* [Document segment]:
# # # # #
4.5. Other B Stars in Berkeley 87

In addition to the OB stars discussed above, Chandra provides faint X-ray detections of four other B stars in Berkeley 87. These are Berkeley 87 No. 13 (B0.5 III), No. 24 (B1 Ib), No. 26 (B0.5 Iab), and No. 32 (B0.5 III). Their basic properties are summarized in Table 2, but they lack sufficient counts for spectral analysis. We also report non-detections of seven other B stars in Berkeley 87 (Table 2 notes).

The Chandra results show a noticeable trend in that all of the B star detections have high luminosities (m_V ⩽ −2.1; TF82 photometry). Most, but not all, of the undetected B stars are less luminous (m_V ⩾ −2.1). However, there are a few interesting exceptions. The B1 V star Berkeley 87-31 (m_V = −2.7; TF82) lies nearly on-axis at an offset of 18 farcs 7 from WR 142 but was not detected. However, it does lie near an ACIS-I CCD gap. Two other luminous but undetected B stars, No. 9 (B0.5 V) and No. 38 (B2 III), lie further off-axis (3 farcm 9 and 5 farcm 0, respectively).
# # # # #
* [Problem requirements]:
From the passage above on other B stars in Berkeley 87, list the four B stars for which Chandra provides faint X-ray detections, and include the spectral type given in parentheses for each.
# # # # #
DFT results

We ran PBEsol on SrFeN (space group P4/nmm) and found that its K0 is 78 GPa.
When BaSrZnGa (space group R3m) is calculated with r²SCAN, the theoretical density is 4.008 g/cc, the average nearest-neighbor distance is 2.988 angstrom, the lattice constant a is 4.465 angstrom, the unit-cell parameter c is 25.92 angstrom and the average Ga-site bond length (3 nearest neighbors) is 2.578 angstrom.
We ran LAK on ordered In0.5Al0.5N (space group P3m1) (uniaxial ε_[0001] = +1.5%, ε⊥ = 0) and found that its mh* (harmonic average over directions) is 0.524 m_e, its strain energy is 2.945 meV atom⁻¹ and its longitudinal stress in uniaxial tension (+) or compression (−) is 5.206 GPa.
When ordered Ga0.5Al0.5P (space group R3m) (+0.75% (0001) biaxial strain) is calculated with r²SCAN, the lowest zone-center optical phonon frequency (negative if imaginary) is 93.01 cm-1.
When Li2CaPbBr6 (space group R3) is calculated with HSE06, the lowest zone-center optical phonon frequency (negative if imaginary) is 42.56 cm-1.
We ran r²SCAN on Cu2ZrTe3 (space group C2/m) (external pressure of 2 GPa) (remark: without LO-TO splitting) and found that its maximum zone-center phonon frequency (no LO-TO splitting) is 244 cm-1.
We ran r²SCAN on Cs2Na2OIBr (space group I4mm) and found that its static εr is 8.
We ran PBEsol on ordered Mg0.5Zn0.5Zr (space group P4/mmm) and found that its average DOS within approximately ±0.2 eV of the Fermi level is 0.904 states/eV per atom, its polycrystalline shear modulus in the Voigt-Reuss-Hill approximation is 31.86 GPa, its Young's modulus (Voigt–Reuss–Hill average) is 85.24 GPa, its elastic constant C11 is 134.6 GPa, its elastic constant C12 is 49.48 GPa and its elastic constant C13 is 77.39 GPa.
When TiRu5Al4 (space group P4/mmm) is calculated with PBEsol, the electrical resistivity at 300 K is 12 μΩ·cm.
We ran PET-OMat-S+D3(BJ) (machine-learned potential) on Ag2HfI6 (space group R-3) and found that its lowest zone-center optical phonon frequency (negative if imaginary) is 15.58 cm-1.
When Sc2TiPtN (space group P4/mmm) is calculated with AM05, the average DOS within approximately ±0.2 eV of the Fermi level is 0.877 states/eV per atom.
When PtIn6 (space group P4/mmm) is calculated with SevenNet-0 (machine-learned potential), the formation energy per atom is -0.2 eV atom⁻¹.
When LiMg2AlO4 (space group I-42m) is calculated with r²SCAN (remark: without LO-TO splitting), the maximum zone-center phonon frequency (no LO-TO splitting) is 709 cm-1.
In experiments on unstrained TiS2 (P-3m1), the volume is 18.96 Å³/atom (diffraction). When 1T-TiS2 (space group P-3m1) ([11-20] axis strained uniaxially by -1%) is calculated with r²SCAN+rVV10, the volume per atom is 19 Å³/atom.
We ran PET-MAD-S 1.6 (machine-learned potential) on In4AlN4Sb (space group R3m) and found that its lowest zone-center optical phonon frequency (negative if imaginary) is 22.81 cm-1.
We ran PET-MAD-S 1.6 (machine-learned potential) on In3GaTeSeS2 (space group Pm) and found that its K0 is 24 GPa.
When unstrained LaAlO3 (R-3c) is measured, the volume is 10.85 Å³/atom (diffraction). When rhombohedral LaAlO3 (space group R-3c) ([0001] axis strained uniaxially by +0.8%) is calculated with PBEsol, the volume per atom is 11 Å³/atom.
We ran PBEsol on GeTe2 (space group I4/mcm) (remark: doubtful) and found that its average DOS within approximately ±0.4 eV of the Fermi level is 0.331 states/eV per atom.
We ran PBEsol on In2GaN3 (space group P-3m1) ([0001] axis strained uniaxially by -0.75%) and found that its lowest zone-center optical phonon frequency (negative if imaginary) is 107.3 cm-1, its average κL at 300 K is 3.934 W/(m·K), its κ_lat ⊥ c at 300 K is 3.816 W/(m·K), its phonon thermal conductivity along the c-axis at 300 K is 4.168 W/(m·K) and its Tr(κL)/3 at 300 K with zero isotopic mass variance is 3.938 W/(m·K).
We ran PBEsol on MgCdZn3Se5 (space group Imm2) (remark: doubtful) and found that its mean high-frequency relative permittivity is 6.904 and its long-wavelength refractive index n∞ averaged over polarisation directions is 2.627.
When Ga3P2As (space group P3m1) (biaxially strained by +3% in the (0001) plane, cell otherwise fixed) is calculated with HSE06, the calculated direct band gap is 1.639 eV.
We ran PBEsol on Al5P3Sb2 (space group R3m) and found that its lowest zone-center optical phonon frequency (negative if imaginary) is 38.89 cm-1.
When Zr2ZnGa (space group P4/mmm) is calculated with MACE-MPA-0 (machine-learned potential), the lowest zone-center optical phonon frequency (negative if imaginary) is 109.7 cm-1.
In experiments on TeO2 (P41212), the density is 5.9 g/cm³. When TeO2 (space group C2) is calculated with PBEsol, the lattice constant a is 7.027 angstrom, the unit cell dimension b is 4.739 angstrom, the unit-cell parameter c is 5.392 angstrom, the theoretical density is 5.926 g/cc, the average nearest-neighbor distance is 1.947 angstrom and the conventional unit-cell parameter β is 94.94 degrees.
We ran r²SCAN+rVV10+SOC on BaBi2S4 (space group R-3m) and found that its formation energy per atom is -0.9 eV atom⁻¹.
When Na2AuH5 (space group I4mm) is calculated with PET-OMat-S (machine-learned potential), the elastic constant C44 is 11.58 GPa, the Poisson's ratio (Hill) is 0.233, the longitudinal acoustic velocity (polycrystalline average) is 2.917 km/s, the transverse sound velocity vt of the polycrystalline aggregate is 1.721 km/s and the Debye temperature from elastic constants is 243.3 K.
We ran r²SCAN on Ta2V5 (space group I4/mmm) (remark: without LO-TO splitting) and found that its maximum zone-center phonon frequency (no LO-TO splitting) is 272 cm-1.
We ran DSH on InFeB2O6 (space group R-3) (remark: not the ground state) and found that its magnetic moment is 0.5 Bohr magnetons per atom.
We ran OFR2 on AlSiSe (space group R-3m) and found that its electron effective mass m* is 0.72 m_e.
When ScPd2Si2 (space group I4/mmm) is calculated with HSE06, the volume per atom is 16 Å³/atom.
When Ga2AlP3 (space group I-4m2) (external pressure of 3 GPa) is calculated with rSCAN, the calculated Eg is 1.9 eV.
We ran HSE06 on LiZnPSe4 (space group I-4) (on the lattice of LiZnPS4) and found that its calculated Eg is 2.3 eV.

Simulation summary

DFT-PBEsol gives dhcp Al (biaxial ε∥ = +1%, (0001) plane) (remark: without LO-TO splitting) a highest zone-center phonon of 331 cm⁻¹. DFT-r2SCAN gives an isolated sheet of MoWSe4 (+2% in-plane biaxial strain) (remark: without LO-TO splitting) a highest zone-center phonon of 334 cm⁻¹. SevenNet-l3i5 (machine-learned potential) predicts that Fe2Cd4Se3Te3 [Pm] (remark: without LO-TO splitting) has a highest zone-center phonon of 199 cm⁻¹. PET-MAD-S 1.6+D3(BJ) (machine-learned potential) gives NbTaSb2 [Imm2] (remark: without LO-TO splitting) a highest zone-center phonon of 245 cm⁻¹. DFT-PBEsol predicts that SnSiO4 [I41md] (remark: without LO-TO splitting) has a highest zone-center phonon of 854 cm⁻¹. PET-MAD-S 1.6 (machine-learned potential) gives Ta2TiCN2 [Amm2] (remark: without LO-TO splitting) a highest zone-center phonon of 760 cm⁻¹. MACE-MPA-0 (machine-learned potential) predicts that Al2GaBN4 [Cm] (remark: without LO-TO splitting) has a highest zone-center phonon of 880 cm⁻¹. DFT-PBEsol gives wurtzite CdSe (remark: without LO-TO splitting) a highest zone-center phonon of 185 cm⁻¹. DFT-PBE predicts that cubic perovskite SrCsF3 (with the lattice vectors of CsHgF3) (remark: without LO-TO splitting) has a highest zone-center phonon of 408 cm⁻¹. Measurements on GeO2 (P42/mnm) find a highest zone-centre phonon of 870 cm⁻¹ (rutile, single crystal, B2g, Raman). rigid-ion Morse (force field) predicts that rutile GeO2 [P42/mnm] (remark: without LO-TO splitting) has a highest zone-center phonon of 975 cm⁻¹. PET-OMat-S (machine-learned potential) gives TaV2ZrSi8 [C222] (remark: without LO-TO splitting) a highest zone-center phonon of 449 cm⁻¹. SevenNet-0 (machine-learned potential) gives TaPb2YO6 [P4/mmm] (remark: without LO-TO splitting) a highest zone-center phonon of 788 cm⁻¹. DFT-PBEsol gives AlYO3 [R32] (uniaxial [1-100] strain of -1.2%) (remark: without LO-TO splitting) a highest zone-center phonon of 698 cm⁻¹. Experiment gives C (Fd-3m) a highest zone-centre phonon of 1332 cm⁻¹ (diamond, single crystal, T2g, Raman). CHGNet 0.3.0 (machine-learned potential) gives diamond (C) (remark: without LO-TO splitting) a highest zone-center phonon of 985 cm⁻¹. DFT-PBEsol predicts that rock-salt ScSe [Fm-3m] (remark: without LO-TO splitting) has a highest zone-center phonon of 246 cm⁻¹. revPBE+D3(BJ) gives antiperovskite PbCa3O (remark: without LO-TO splitting) a highest zone-center phonon of 297 cm⁻¹. DFT-PBEsol predicts that LiInO2 [P41212] (remark: without LO-TO splitting) has a highest zone-center phonon of 622 cm⁻¹. DFT-PBE predicts that wurtzite AlP [P6_3mc] (biaxial ε∥ = +2%, (0001) plane) (remark: without LO-TO splitting) has a highest zone-center phonon of 416 cm⁻¹. DFT-PBEsol gives an isolated sheet of PtSSe (-0.8% in-plane biaxial strain) (remark: without LO-TO splitting) a highest zone-center phonon of 322 cm⁻¹. DFT-PBE predicts that AlCuNi [F-43m] (remark: without LO-TO splitting) has a highest zone-center phonon of 287 cm⁻¹. PBE+D4 gives HgAs2O6 [P-31m] (remark: without LO-TO splitting) a highest zone-center phonon of 691 cm⁻¹. DFT (LDA) gives TiS2 [P-3m1] (biaxial ε∥ = +1.2%, (0001) plane) (remark: without LO-TO splitting) a highest zone-center phonon of 383 cm⁻¹. DFT-PBE predicts that PbCdTe2 [I4/mcm] (remark: without LO-TO splitting) has a highest zone-center phonon of 150 cm⁻¹. DFT-PBEsol gives NbScPb2O6 [Amm2] (remark: without LO-TO splitting) a highest zone-center phonon of 730 cm⁻¹. DFT-PBE gives AlRuLa2O6 [I4/m] (remark: without LO-TO splitting) a highest zone-center phonon of 723 cm⁻¹. MACE-MPA-0 (machine-learned potential) predicts that Hf2LaKO6 [P4/mmm] (remark: without LO-TO splitting) has a highest zone-center phonon of 769 cm⁻¹. PET-MAD-S 1.6 (machine-learned potential) predicts that TiAs [Fm-3m] (remark: without LO-TO splitting) has a highest zone-center phonon of 267 cm⁻¹. DFT-PBEsol predicts that L12 Pd3Au [Pm-3m] (remark: without LO-TO splitting) has a highest zone-center phonon of 211 cm⁻¹. DFT-r2SCAN predicts that GaIn3N4 [P3m1] (remark: without LO-TO splitting) has a highest zone-center phonon of 670 cm⁻¹. PET-OMAD-S (machine-learned potential) gives TaNbN2 [Imm2] (remark: without LO-TO splitting) a highest zone-center phonon of 550 cm⁻¹. MACE-MPA-0 (machine-learned potential) gives PbCd4SeTe4 [R3m] (remark: without LO-TO splitting) a highest zone-center phonon of 157 cm⁻¹. PET-OMat-S (machine-learned potential) predicts that Sr2GaTaO6 [Fm-3m] (+2% biaxial strain in the (110) plane) (remark: without LO-TO splitting) has a highest zone-center phonon of 805 cm⁻¹.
# # # # #
* [Written answer]:
No. 13 (B0.5 III), No. 24 (B1 Ib), No. 26 (B0.5 Iab) and No. 32 (B0.5 III).